Willie Rennie (Dunfermline and West Fife) (LD): I wish to express my condolences and sympathy to the family and friends of the fallen servicemen. The 14 men deserve our utmost gratitude and admiration for their service to the country.

I commend the Secretary of State for the way in which he delivered the statement: he always gets these situations right and strikes the appropriate tone.

I welcome the statement and the board of inquiry report, which is comprehensive and detailed. However, 14 months is far too long to wait, especially given that there is to be a further inquiry into this incident. That has not been fair on the families, who wanted earlier answers. Can the Secretary of State assure us that such delays will not be repeated in future?

Why were the warning signs—the significant increase in coupling and seal leaks in recent years, the blow-off fuel from tank No. 1 draping the side of the aircraft in previous sorties, and the gaps in insulation of the hot air piping—not heeded? Is not that a failure of the process rather than individual judgments?

I welcome the Secretary of State’s announcement of a review, which should help to provide some of the answers that the board of inquiry was unable to provide.
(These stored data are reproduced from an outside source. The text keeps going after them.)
O 8.263 5.936 9.327
O 0.906 1.994 9.361
O 0.918 9.803 9.399
O 4.609 9.833 9.404
O 8.25 9.819 9.375
Mo 4.587 0.291 9.53
O 8.245 1.972 9.471
Mo 0.939 0.217 9.576
Mo 8.25 0.228 9.599
Mo 0.916 4.119 9.572
Mo 4.593 4.165 9.554
Mo 8.263 4.193 9.551
Mo 0.928 8.016 9.567
Mo 4.594 8.072 9.561
Mo 8.269 8.062 9.566
O 1.087 0.107 11.24
O 4.538 0.218 11.2
O 0.94 4.008 11.24
O 4.606 3.994 11.219
O 8.227 4.065 11.221
O 0.993 7.838 11.229
O 4.578 7.873 11.225
O 8.242 7.903 11.237
O 8.12 0.005 11.322
H 10.1 2.543 12.02
H 10.406 10.427 12.04
H 4.939 10.037 12.412
H 10.351 0.865 12.517
H 10.358 8.743 12.542
C 10.074 1.859 12.877
H 6.55 9.536 12.857
C 10.365 9.772 12.914
H 1.467 9.774 13.149
C 5.626 9.983 13.263
H 3.923 0.25 13.504
N 8.776 1.843 13.516
H 8.73 3.927 13.5
Hf 7.893 0.006 13.557
H 10.87 2.178 13.567
N 9.126 10.014 13.628
H 6.373 3.141 13.702
H 8.494 8.011 13.686
N 5.917 11.34 13.732
C 0.586 9.987 13.755
H 4.938 8.043 13.888
H 0.651 11.021 14.103
C 4.747 0.324 14.223
C 8.476 3.098 14.17
C 5.032 9.044 14.309
H 4.961 1.381 14.372
C 8.688 8.849 14.367
C 7.022 3.204 14.58
H 0.599 9.321 14.62
H 4.034 9.372 14.605
H 7.779 9.06 14.931
H 9.127 3.212 15.057
H 6.825 4.157 15.073
H 9.453 8.523 15.085
H 5.648 8.988 15.209
H 4.389 11.623 15.178
H 6.751 2.407 15.28
H 10.048 0.903 15.469
N 8.188 0.027 15.706
C 9.428 0.518 16.279
H 6.299 11.071 16.278
H 10.41 10.312 16.461
C 7.291 11.207 16.701
H 9.19 1.371 16.936
H 7.636 10.233 17.079
C 10.215 11.191 17.077
H 0.138 11.615 17.378
H 7.23 0.166 17.572
H 9.69 10.876 17.98

A slab (C12H32HfMo18N4O54), relaxed in r2SCAN+rVV10 with the first 27 atoms held:
121
Lattice="11.0355 0 0 0 11.7096 0 0 0 30" pbc="T T F"
O 2.753 3.767 5
O 6.432 3.767 5
O 10.111 3.767 5
O 2.753 7.671 5
O 6.432 7.671 5
O 10.111 7.671 5
O 2.753 11.574 5
O 6.432 11.574 5
O 10.111 11.574 5
Mo 2.754 3.602 6.657
Mo 6.432 3.602 6.657
Mo 10.111 3.602 6.657
Mo 2.754 7.505 6.657
Mo 6.432 7.505 6.657
Mo 10.111 7.505 6.657
Mo 2.754 11.409 6.657
Mo 6.432 11.409 6.657
Mo 10.111 11.409 6.657
O 2.754 1.868 6.876
O 6.432 1.868 6.876
O 10.111 1.868 6.876
O 2.754 5.771 6.876
O 6.432 5.771 6.876
O 10.111 5.771 6.876
O 2.754 9.674 6.876
O 6.432 9.674 6.876
O 10.111 9.674 6.876
O 0.914 3.89 7.197
O 4.591 3.896 7.188
O 8.272 3.904 7.197
O 0.915 7.794 7.201
O 4.595 7.802 7.202
O 8.27 7.796 7.204
O 0.914 11.693 7.199
O 4.594 11.699 7.197
O 8.271 11.703 7.194
O 2.766 0.01 9.023
O 6.428 0.003 9.024
O 10.101 0.01 9.019
O 2.766 3.921 9.045
O 6.435 3.911 8.996
O 10.091 3.918 9.017
O 2.764 7.819 9.032
O 6.443 7.815 9.032
O 10.094 7.819 8.999
O 8.257 2.014 9.324
O 4.615 5.92 9.332
O 8.259 9.835 9.326
O 0.913 2 9.366
O 4.608 2.026 9.351
O 0.907 5.894 9.353
O 8.257 5.923 9.425
O 0.912 9.789 9.41
O 4.612 9.813 9.415
Mo 8.273 0.274 9.549
Mo 8.267 4.162 9.55
Mo 8.281 8.093 9.541
Mo 0.915 0.222 9.578
Mo 4.588 0.277 9.568
Mo 0.908 4.114 9.583
Mo 4.594 4.17 9.565
Mo 0.912 8.005 9.577
Mo 4.588 8.055 9.573
O 0.913 0.114 11.248
O 4.561 0.149 11.239
O 8.293 0.12 11.223
O 8.251 3.932 11.215
O 4.631 4.047 11.236
O 0.87 7.83 11.246
O 4.576 7.851 11.24
O 8.35 7.983 11.227
O 0.87 4.01 11.254
H 7.038 5.989 12.22
H 9.769 6.191 12.18
H 5.688 10.053 12.163
H 10.305 10.358 12.379
H 6.669 8.705 12.64
H 10.294 8.734 13.015
H 1.557 9.602 12.969
C 6.333 9.7 12.964
H 7.186 10.387 13.001
H 9.338 4.813 13.163
C 9.579 5.878 13.22
C 7.156 5.993 13.312
C 10.47 9.789 13.304
H 9.262 0.438 13.598
H 7.138 4.944 13.623
H 0.606 5.535 13.618
H 6.314 6.534 13.747
N 8.412 6.614 13.656
C 0.882 9.935 13.757
H 1.113 10.979 13.972
C 10.826 6.111 14.055
H 0.099 7.156 14.066
H 4.704 8.996 14.186
C 5.595 9.634 14.288
N 9.478 10.175 14.304
C 9.384 11.599 14.541
H 5.236 10.638 14.558
Hf 8.322 8.591 14.67
H 1.073 9.342 14.655
H 10.28 0.278 15.041
H 10.673 5.784 15.085
H 8.525 0.102 15.18
N 6.482 9.118 15.325
H 7.528 6.453 16.4
N 9.088 7.869 16.391
H 10.838 8.967 16.556
C 5.865 9.112 16.632
H 4.983 8.455 16.661
H 5.527 10.118 16.916
H 9.064 5.858 17.048
C 8.405 6.735 16.992
C 10.195 8.361 17.196
H 6.571 8.771 17.389
H 10.795 7.509 17.55
H 8.051 6.951 18.007
H 9.192 10.079 18.034
C 9.742 9.204 18.386
H 10.604 9.547 18.961
H 9.095 8.642 19.061

The free adsorbate (C12H32HfN4), relaxed in r2SCAN+rVV10:
49
C12H32HfN4
Hf 0.01 -0.111 -0.346
C 2.178 -3.464 0.259
C 1.863 -2.539 -0.916
N 0.509 -2.015 -0.912
C -0.483 -3.008 -1.274
H 2.027 -2.937 1.204
H 1.533 -4.345 0.259
H 3.212 -3.811 0.216
H 2.051 -3.075 -1.861
H 2.567 -1.7 -0.903
H -1.471 -2.544 -1.352
H -0.255 -3.468 -2.247
H -0.566 -3.823 -0.541
C 1.576 3.704 -1.008
C 1.538 2.338 -1.689
N 1.491 1.219 -0.767
C 2.731 1.007 -0.043
H 2.471 3.827 -0.397
H 0.703 3.829 -0.364
H 1.573 4.504 -1.752
H 0.653 2.293 -2.331
H 2.411 2.239 -2.353
H 3.573 0.802 -0.721
H 2.639 0.145 0.631
H 3.01 1.861 0.587
C -3.466 0.421 0.398
C -3.114 0.562 -1.069
N -1.71 0.334 -1.328
C -1.415 0.337 -2.752
H -2.892 1.119 1.008
H -3.246 -0.587 0.756
H -4.528 0.614 0.557
H -3.715 -0.151 -1.659
H -3.406 1.563 -1.426
H -0.352 0.12 -2.935
H -1.629 1.308 -3.22
H -1.99 -0.431 -3.291
C -0.826 1.639 3.359
C 0.26 0.881 2.601
N -0.238 -0.125 1.677
C -0.825 -1.27 2.346
H -0.379 2.366 4.041
H -1.448 0.967 3.953
H -1.474 2.177 2.664
H 0.94 0.408 3.33
H 0.86 1.602 2.036
H -1.754 -1.023 2.878
H -0.13 -1.708 3.078
H -1.067 -2.052 1.62
A periodic cell (HIn60O102Zn12, charge +1), relaxed in r2SCAN:
175
Lattice="13.2377 0 0 0 13.2377 0 0 0 13.2377" pbc="T T T"
O 9.512 2.122 0.14
O 0.473 9.503 0.124
In 3.16 12.844 0.07
O 12.027 4.205 0.157
O 11.906 0.956 0.274
O 11.324 7.271 0.308
In 5.631 8.236 0.302
In 2.76 4.893 0.391
O 5.057 11.924 0.432
H 10.352 2.467 0.474
O 6.76 1.64 0.685
In 12.995 6.048 0.699
O 3.661 9.047 0.839
In 7.054 12.888 0.8
O 3.683 1.318 1.019
In 13.149 2.6 0.998
In 8.973 7.129 1.033
In 11.716 9.286 1.057
O 9.031 11.842 1.07
Zn 0.845 11.21 1.179
O 4.411 3.864 1.311
O 7.519 4.311 1.26
In 10.829 12.877 1.366
O 1.799 6.372 1.574
O 1.657 3.546 1.784
In 5.767 5.37 1.79
O 6.259 9.489 1.84
O 12.194 11.318 1.859
O 9.498 9.013 1.996
O 2.584 11.661 2.111
O 7.194 6.947 2.258
In 4.642 10.909 2.291
In 2.883 7.98 2.476
In 7.262 2.73 2.574
O 6.7 11.925 2.635
In 3.517 2.448 2.702
In 8.158 10.469 2.746
O 12.069 2.735 2.752
O 12.713 5.746 2.812
O 9.825 6.262 2.789
O 4.429 6.629 3.043
O 12.075 8.957 3.067
O 8.084 0.897 3.171
In 10.973 4.524 3.155
O 11.097 0.125 3.356
O 5.442 1.884 3.549
In 1.345 4.737 3.461
In 5.927 8.196 3.527
O 9.134 3.496 3.612
O 6.382 4.492 3.738
O 1.571 8.818 3.814
O 4.181 9.36 3.773
O 2.099 1.337 3.893
In 8.072 5.702 3.9
In 10.229 8.392 3.896
In 11.858 11.371 3.993
In 13.023 1.43 4.099
In 13.218 7.53 4.103
In 2.48 12.508 4.062
In 6.398 0.113 4.199
In 9.739 1.508 4.222
O 3.307 4.01 4.242
O 4.613 12.14 4.184
O 9.782 10.61 4.258
O 7.095 9.681 4.63
O 0.252 12.704 4.555
O 1.317 6.181 4.881
O 0.577 3.31 4.953
In 4.643 5.602 4.99
O 6.378 6.895 5.114
O 10.936 4.897 5.218
O 9.025 7.223 5.164
O 11.458 2.022 5.444
Zn 5.412 2.667 5.351
Zn 5.589 10.879 5.387
O 11.684 7.983 5.464
In 2.793 9.294 5.498
O 2.21 11.301 5.721
In 2.391 2.664 5.796
O 9.471 0.187 5.902
O 7.207 2.03 5.924
O 7.005 12.257 5.996
O 12.002 11.037 6.104
In 7.543 8.288 6.221
In 9.082 11.366 6.156
O 4.085 1.587 6.283
In 12.329 3.851 6.282
O 3.595 7.138 6.258
O 5.552 4.315 6.442
In 10.545 6.443 6.482
O 4.643 9.876 6.693
In 0.551 12.222 6.722
In 1.709 6.17 6.919
O 1.105 8.461 6.85
In 7.753 3.723 6.989
O 1.344 1.094 7.149
In 12.345 9.274 7.1
O 8.996 9.524 7.104
In 10.746 1.202 7.224
O 2.626 4.287 7.164
O 12.8 5.626 7.249
In 7.733 0.598 7.359
O 8.844 5.438 7.438
Zn 4.815 7.998 7.488
Zn 3.252 0.731 7.775
O 9.113 2.304 7.985
O 6.66 7.748 8.018
O 11.165 7.688 8.049
O 12.213 0.047 8.125
O 11.846 2.905 8.093
In 4.451 3.971 8.248
O 0.998 10.882 8.304
O 9.118 12.309 8.27
Zn 4.551 10.808 8.426
O 6.71 4.065 8.829
In 1.839 8.89 8.791
In 0.221 1.795 8.876
O 3.502 12.418 8.881
In 7.488 6.052 8.963
O 1.347 6.772 9.033
O 3.898 8.909 9.035

Relaxed structures: Sn3Ge7Si6

One point defect at a time was put into Sn3Ge7Si6: Si vacancy (site 1 of 6); Si-on-Ge antisite (site 4 of 7); Ge interstitial. The perfect cell has 48 atoms. Its lattice was held, and the atoms relaxed.

A neutral Si vacancy (site 1 of 6) in Sn3Ge7Si6 (R3m), 48-atom cell, relaxed in r2SCAN:
47
Lattice="-6.1058 -3.5252 0 -6.1058 3.5252 0 2.0353 -1.1751 -26.6258" pbc="T T T"
Ge -8.186 -0.027 -24.785
Ge 0.046 -0.027 -24.784
Ge -4.07 0.052 -24.785
Si -6.106 -1.175 -24.144
Si -2.035 -1.175 -24.144
Si -4.07 2.35 -23.718
Si -6.106 -1.175 -21.82
Si -2.035 -1.174 -21.82
Ge -4.07 -2.461 -21.267
Ge -6.01 1.23 -21.267
Ge -2.135 1.232 -21.268
Ge -4.071 -2.39 -18.779
Ge -6.072 1.195 -18.779
Ge -2.07 1.195 -18.78
Ge -8.133 0.005 -17.934
Ge -4.071 -0.009 -17.934
Ge -0.009 0.005 -17.933
Sn -8.132 0.006 -15.262
Sn -4.071 -0.011 -15.262
Sn -0.01 0.006 -15.26
Ge -6.106 -1.174 -14.192
Ge -2.036 -1.175 -14.192
Ge -4.07 2.35 -14.22
Sn -4.07 2.35 -11.565
Sn -6.106 -1.174 -11.546
Sn -2.036 -1.176 -11.546
Si -4.072 -2.355 -10.57
Si -6.102 1.178 -10.57
Si -2.038 1.176 -10.57
Sn -4.073 -2.353 -7.96
Sn -6.105 1.179 -7.96
Sn -2.034 1.174 -7.96
Si -8.14 0 -6.988
Si -4.071 -0.001 -6.988
Si -0.001 0 -6.972
Ge -8.14 0 -4.572
Ge -4.07 -0.001 -4.572
Ge -0.001 0 -4.549
Si -6.105 -1.166 -3.791
Si -2.043 -1.18 -3.791
Si -4.062 2.345 -3.792
Si -6.105 -1.162 -1.423
Si -2.046 -1.182 -1.423
Si -4.058 2.343 -1.423
Ge -4.1 -2.368 -0.654
Ge -6.105 1.209 -0.654
Ge -2.004 1.157 -0.654

A neutral Si vacancy (site 1 of 6) in Sn3Ge7Si6 (R3m), 48-atom cell, relaxed in PBEsol (doubtful: it relaxed to a cell whose proportions differ from the given one's by over 8%):
47
Lattice="-6.0964 -3.5198 0 -6.0964 3.5198 0 2.0321 -1.1733 -26.5647" pbc="T T T"
Ge -8.219 -0.053 -24.665
Ge 0.093 -0.054 -24.664
Ge -4.063 0.105 -24.665
Si -6.095 -1.174 -24.104
Si -2.031 -1.174 -24.104
Si -4.062 2.345 -23.296
Si -6.097 -1.173 -21.792
Si -2.032 -1.173 -21.792
Ge -4.064 -2.516 -21.307
Ge -5.95 1.258 -21.307
Ge -2.181 1.259 -21.31
Ge -4.066 -2.398 -18.807
Ge -6.052 1.201 -18.807
Ge -2.08 1.201 -18.808
Ge -8.112 0.011 -17.951
Ge -4.066 -0.02 -17.951
Ge -0.021 0.012 -17.95
Sn -8.112 0.01 -15.278
Sn -4.065 -0.02 -15.278
Sn -0.018 0.011 -15.275
Ge -6.097 -1.172 -14.18
Ge -2.034 -1.174 -14.18
Ge -4.064 2.346 -14.233
Sn -4.063 2.346 -11.569
Sn -6.097 -1.171 -11.531
Sn -2.034 -1.174 -11.531
Si -4.067 -2.356 -10.551
Si -6.09 1.18 -10.551
Si -2.038 1.177 -10.552
Sn -4.069 -2.352 -7.94
Sn -6.094 1.18 -7.94
Sn -2.03 1.172 -7.94
Si -8.127 0.001 -6.96
Si -4.065 -0.002 -6.96
Si -0.002 0.001 -6.934
Ge -8.127 0 -4.539
Ge -4.064 -0.001 -4.539
Ge -0.001 0 -4.503
Si -6.096 -1.159 -3.751
Si -2.044 -1.181 -3.751
Si -4.051 2.339 -3.753
Si -6.095 -1.153 -1.381
Si -2.049 -1.184 -1.381
Si -4.045 2.335 -1.381
Ge -4.104 -2.371 -0.604
Ge -1.989 1.148 -0.604
Ge -6.095 1.22 -0.604

A neutral Si-on-Ge antisite (site 4 of 7) in Sn3Ge7Si6 (R3m), 48-atom cell, relaxed in r2SCAN:
48
Lattice="-6.1058 -3.5252 0 -6.1058 3.5252 0 2.0353 -1.1751 -26.6258" pbc="T T T"
Ge -6.106 -3.523 -24.96
Ge -8.143 -0.001 -24.96
Ge -4.069 -0.001 -24.96
Si -6.106 -1.172 -24.213
Si -2.032 -1.177 -24.213
Si -4.073 2.348 -24.213
Si -6.106 -1.171 -21.86
Si -2.032 -1.177 -21.86
Si -4.074 2.348 -21.86
Ge -4.071 -2.35 -21.125
Ge -6.106 1.175 -21.084
Ge -2.035 1.175 -21.125
Ge -4.071 -2.35 -18.663
Si -6.106 1.175 -18.664
Ge -2.035 1.175 -18.663
Ge -8.108 0.02 -17.882
Ge -4.104 0.019 -17.882
Ge 0 -0.039 -17.882
Sn -8.136 0.003 -15.233
Sn -4.076 0.003 -15.233
Sn 0 -0.006 -15.233
Ge -10.172 -1.173 -14.208
Ge -6.106 -1.18 -14.208
Ge -2.039 -1.173 -14.208
Sn -10.174 -1.174 -11.579
Sn -6.106 -1.178 -11.579
Sn -2.038 -1.174 -11.578
Si -4.07 -2.35 -10.615
Si -6.106 1.175 -10.622
Si -2.035 1.175 -10.615
Sn -4.07 -2.35 -8.024
Sn -6.105 1.175 -8.029
Sn -2.035 1.175 -8.024
Si -8.14 0 -7.066
Si -4.071 0 -7.066
Si 0 -0.001 -7.066
Ge -8.141 0 -4.664
Ge -4.071 0 -4.664
Ge 0 -0.001 -4.664
Si -6.106 -1.175 -3.907
Si -2.035 -1.175 -3.906
Si -4.07 2.35 -3.907
Si -6.106 -1.175 -1.556
Si -2.035 -1.175 -1.554
Si -4.07 2.35 -1.556
Ge -4.071 -2.351 -0.804
Ge -8.141 -2.349 -0.804
Ge -6.105 1.175 -0.804

A neutral Si-on-Ge antisite (site 4 of 7) in Sn3Ge7Si6 (R3m), 48-atom cell, relaxed in PBEsol (doubtful: it relaxed to a cell whose proportions differ from the given one's by over 8%):
48
Lattice="-6.0964 -3.5198 0 -6.0964 3.5198 0 2.0321 -1.1733 -26.5647" pbc="T T T"
Ge -6.096 -3.518 -24.904
Ge -8.13 -0.001 -24.904
Ge -4.062 -0.001 -24.905
Si -6.096 -1.17 -24.164
Si -2.029 -1.175 -24.164
Si -4.067 2.345 -24.164
Si -6.096 -1.169 -21.815
Si -2.028 -1.175 -21.815
Si -4.068 2.344 -21.815
Ge -4.064 -2.347 -21.09
Ge -2.032 1.173 -21.09
Ge -6.096 1.173 -21.047
Ge -4.065 -2.346 -18.628
Si -6.097 1.173 -18.628
Ge -2.032 1.173 -18.628
Ge -8.095 0.02 -17.855
Ge -4.099 0.02 -17.855
Ge 0 -0.039 -17.855
Sn -8.122 0.004 -15.212
Sn -4.07 0.004 -15.212
Sn 0 -0.008 -15.212
Ge -10.156 -1.171 -14.171
Ge -6.096 -1.179 -14.171
Ge -2.037 -1.171 -14.171
Sn -10.158 -1.172 -11.548
Sn -6.097 -1.176 -11.548
Sn -2.035 -1.172 -11.548
Si -4.064 -2.347 -10.579
Si -6.096 1.173 -10.588
Si -2.032 1.173 -10.579
Sn -4.064 -2.347 -7.996
Sn -6.096 1.173 -8.002
Sn -2.032 1.173 -7.996
Si -8.127 0.001 -7.037
Si -4.065 0 -7.037
Si 0 -0.002 -7.037
Ge -8.128 0.001 -4.637
Ge -4.065 0 -4.638
Ge 0 -0.001 -4.637
Si -6.097 -1.173 -3.895
Si -2.033 -1.173 -3.893
Si -4.064 2.347 -3.895
Si -6.097 -1.173 -1.547
Si -2.033 -1.173 -1.544
Si -4.064 2.347 -1.547
Ge -8.129 -2.345 -0.808
Ge -4.066 -2.347 -0.808
Ge -6.096 1.173 -0.809

A neutral Ge interstitial in Sn3Ge7Si6 (R3m), 48-atom cell, relaxed in r2SCAN (doubtful: the result may have an error that comes from the set-up or the analysis):
49
Lattice="-6.1058 -3.5252 0 -6.1058 3.5252 0 2.0353 -1.1751 -26.6258" pbc="T T T"
Ge -7.957 -0.3 -25.026
Ge -3.886 -0.295 -25.023
Ge 0.181 -0.3 -25.022
Si -5.911 -1.479 -24.306
Si -1.846 -1.483 -24.305
Si -3.878 2.051 -24.299
Si -5.865 -1.504 -21.979
Si -1.801 -1.51 -21.977
Si -3.831 2.026 -21.966
Ge -5.861 0.841 -21.265
Ge -1.78 0.833 -21.277
Ge -3.829 -2.676 -21.234
Ge -3.781 -2.722 -18.779
Ge -5.786 0.815 -18.826
Ge -1.747 0.802 -18.841
Ge -7.81 -0.367 -18.1
Ge -3.766 -0.367 -18.022
Ge 0.29 -0.384 -18.011
Ge 0.72 -0.618 -15.596
Sn -8.059 -0.813 -15.536
Sn -3.5 0.23 -15.464
Sn -3.62 -2.691 -13.978
Ge -1.339 -0.569 -14.011
Ge -6.233 -1.825 -13.885
Ge -5.577 0.934 -13.914
Sn -4.158 2.214 -11.744
Sn -2.098 -1.322 -11.433
Sn -6.193 -1.308 -11.254
Si -4.13 -2.58 -10.483
Si -6.111 1.104 -10.481
Si -2.211 1.051 -10.532
Sn -2.077 0.991 -7.957
Sn -4.074 -2.544 -7.922
Sn -6.11 0.997 -7.92
Si -8.139 -0.196 -7
Si -4.078 -0.198 -6.991
Si -0.02 -0.177 -7.012
Ge -8.077 -0.23 -4.622
Ge -4.011 -0.23 -4.615
Ge 0.053 -0.222 -4.629
Si -6.037 -1.408 -3.886
Si -1.966 -1.409 -3.893
Si -4.004 2.12 -3.901
Si -5.993 -1.434 -1.559
Si -8.027 2.091 -1.565
Si -3.959 2.093 -1.571
Ge -10.054 0.91 -0.843
Ge -5.983 0.913 -0.841
Ge -1.915 0.91 -0.842

A neutral Ge interstitial in Sn3Ge7Si6 (R3m), 48-atom cell, relaxed in PBEsol (doubtful: the result may have an error that comes from the set-up or the analysis):
49
Lattice="-6.0964 -3.5198 0 -6.0964 3.5198 0 2.0321 -1.1733 -26.5647" pbc="T T T"
Ge -7.963 -0.288 -24.963
Ge -3.897 -0.284 -24.958
Ge 0.165 -0.286 -24.957
Si -5.924 -1.461 -24.248
Si -1.862 -1.467 -24.248
Si -3.891 2.059 -24.24
Si -5.888 -1.483 -21.92
Si -1.825 -1.49 -21.921
Si -3.853 2.038 -21.907
Ge -3.856 -2.652 -21.194
Ge -1.807 0.846 -21.216
Ge -5.883 0.86 -21.205
Ge -1.787 0.825 -18.771
Ge -5.815 0.852 -18.759
Ge -3.827 -2.698 -18.743
Ge -7.852 -0.332 -18.063
Ge -3.809 -0.352 -17.973
Ge 0.25 -0.347 -17.922
Sn -8.144 -0.81 -15.512
Ge 0.879 -0.638 -15.542
Sn -3.545 0.205 -15.403
Ge -6.175 -1.892 -14.008
Ge -1.305 -0.637 -13.986
Sn -3.51 -2.62 -13.811
Ge -5.646 0.878 -13.824
Sn -4.104 2.171 -11.77
Sn -2.02 -1.331 -11.357
Sn -6.115 -1.345 -11.342
Si -4.074 -2.616 -10.48
Si -6.022 1.048 -10.466
Si -2.149 1.062 -10.526
Sn -2.057 0.994 -7.956
Sn -4.063 -2.547 -7.921
Sn -6.088 0.978 -7.91
Si -8.121 -0.197 -6.983
Si -4.052 -0.203 -6.981
Si -0.012 -0.186 -7.005
Ge -8.058 -0.23 -4.605
Ge -3.994 -0.232 -4.603
Ge 0.058 -0.224 -4.619
Si -6.022 -1.406 -3.883
Si -1.957 -1.407 -3.882
Si -3.994 2.116 -3.895
Si -5.988 -1.427 -1.556
Si -8.019 2.093 -1.556
Si -3.959 2.094 -1.565
Ge -10.046 0.915 -0.845
Ge -5.981 0.917 -0.841
Ge -1.92 0.917 -0.842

Fundamentally, however, why are we still relying on an aircraft design that is almost 40 years old, is based on a failed civilian version and was originally intended for hunting Russian subs? Was the in-service date for the new MRA4 delayed because of failures by Ministers to make a decision? Are not the Government forcing the ethos of the armed forces to change from “can do” to “make do”?

Des Browne: I thank the hon. Gentleman for his words of condolence and support for our armed forces, particularly for those most directly associated with the Nimrod force, who will find them welcome.

As I explained, the board of inquiry process is a creature of statute. It is required to take place, it is instructed by the commissioning authority, which is the command of the RAF, and it is entirely independent of Ministers and should continue to be so. It is an important process as it stands in that environment, uninfluenced by Ministers. I am not in a position to give the hon. Gentleman assurances in relation to the length of time that the board of inquiry has taken—about 14 months, as he said. As he will be aware, the commissioning authority reconvened the board when it had reported because there were unanswered questions that it wished to have answered. That is entirely how the process is intended to work. It is self-contained and does not report until it is complete. That is in the control of the board, and so it should remain.